Task instructions
From the text on Google and European privacy regulators, list every country whose data protection authorities made up the taskforce led by the CNIL.

Text shown
————
The European Union’s “Article 29 Working Party,” an EU-wide privacy body, was upset with Google’s privacy within days of it being announced in January 2012. The eventually led to the French privacy regulatory body CNIL to ask, on behalf of the entire Article 29 body, for Google to make some changes, including:

  • Tell users what data are being collected and how they’re being used
  • Give users the ability to consent or opt-out of Google’s uses of combined personal/behavioral data
  • Identify the data retention periods of the combined data and comply with European data retention standards

The group wanted an answer back on these recommendations and began speaking out last February about still not getting them. Today, it says that as Google has gone past the four month deadline it gave, it’s ready to get tough. From today’s announcement:

EU Data protection authorities asked Google to comply with their recommendations within 4 months.

After this period has expired, Google has not implemented any significant compliance measures.

On 19 March 2013, representatives of Google Inc. were invited at their request to meet with the taskforce led by the CNIL and composed of data protection authorities of France, Germany, Italy, the Netherlands, Spain, and the United-Kingdom. Following this meeting, no change has been seen.
————
Entries shown

DFT results

| Compound | System | Functional | Remark | ¹¹⁵In nuclear quadrupole coupling constant (C_Q) [MHz] | Asymmetry parameter η of the electric field gradient tensor |
|---|---|---|---|---|---|
| a-InGaZnO4 (cooling rate 270 K/ps) | In atom (bonded to 5 O; 3.39 Å from the defect) at interstitial H (charge -1; as a hydroxyl; nearest metals Zn at 2.4 Å, Zn at 2.5 Å, Ga at 2.5 Å, Zn at 2.9 Å and Zn at 3.1 Å) | r2SCAN meta-GGA | such values missed their lab check, which had only other elements; a learned potential made the glass; metals trap two of the electrons, and in HSE06 such forms are almost never as stable as charge +1 | -145 | 0.84 |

formula; space group; case; theory; volume [Å³/atom]
ordered Ge0.875Si0.125; P3m1, no. 156; +3% biaxial strain in the (0001) plane; Tersoff (force field); 23.4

Simulation summary

## Ru(0001), with a quarter layer of O in hcp hollows (2×2), Si atom (in ClHSi; bonded to H and Cl, and to O and 2 Ru of the surface) of reacted SiH3Cl (split into ClHSi (on O and Ru) and 2 × H (on Ru)), coverage 0.99 per nm²
RPBE ΔSCF on r2SCAN+rVV10 geometries results
remark: its lab check passed, but had no case like this; other products may be lower
Si 2p3/2 core-level binding energy (CLBE, Fermi-level reference, aligned to one measured peak): 100.32 eV

## alpha-Al₂O₃ (R3̄c, no. 167), magnesium incorporated on the aluminum sublattice neighboring hydrogen in an interstitial position (Mg(Al)–Hᵢ), charge -1, spin 1/2, about C3 symmetry, nucleus: O with 4 Al at 1.88 to 1.99 Å and 1 H at 2.03 Å, 2.03 Å from the atom with the most spin, mean of 3 alike
HSE06 results
remark: this charge is never the stable one
smallest-magnitude principal value of the ¹⁷O hyperfine tensor: -30.7 MHz
¹⁷O A-tensor eigenvalue of intermediate magnitude: -30.8 MHz
principal component of A(¹⁷O) with the largest absolute value: -60.6 MHz
A_iso^core(¹⁷O): 7.42 MHz

## CH₃CH₂CH₃(ads) → CH₃CH₂CH₂(ads) + H(ads) on RhAl(110) with mixed Al/Rh termination
harmonic transition-state theory on rev-vdW-DF2 results
remark: this method missed its lab check on barriers
base-10 logarithm of the forward reaction rate constant in s⁻¹ at 200 °C: 4.6
base-10 logarithm of the forward reaction rate constant in s⁻¹ at 300 °C: 5.9
base-10 logarithm of the forward reaction rate constant in s⁻¹ at 400 °C: 6.8
base-10 logarithm of the per-site reverse rate constant in s⁻¹ at 300 °C and unit coverages: 8.3
base-10 logarithm of the reactive sticking coefficient at 300 °C: -6.2

## Si(111) with one H on each top Si atom, etch step (*Si)SiCl3 → *SiCl + SiCl2(g) (SiCl2 leaving), periodic surface cell, 1.15 nm² in area
r2SCAN+rVV10 results
remark: this method missed its lab check on barriers
barrier height: 1.92 eV
energy barrier of the back reaction from the adsorbed products: 0.20 eV
overall barrier including desorption (largest rise from any state to a later one): 2.00 eV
————
Solved exercise
France, Germany, Italy, the Netherlands, Spain, and the United-Kingdom.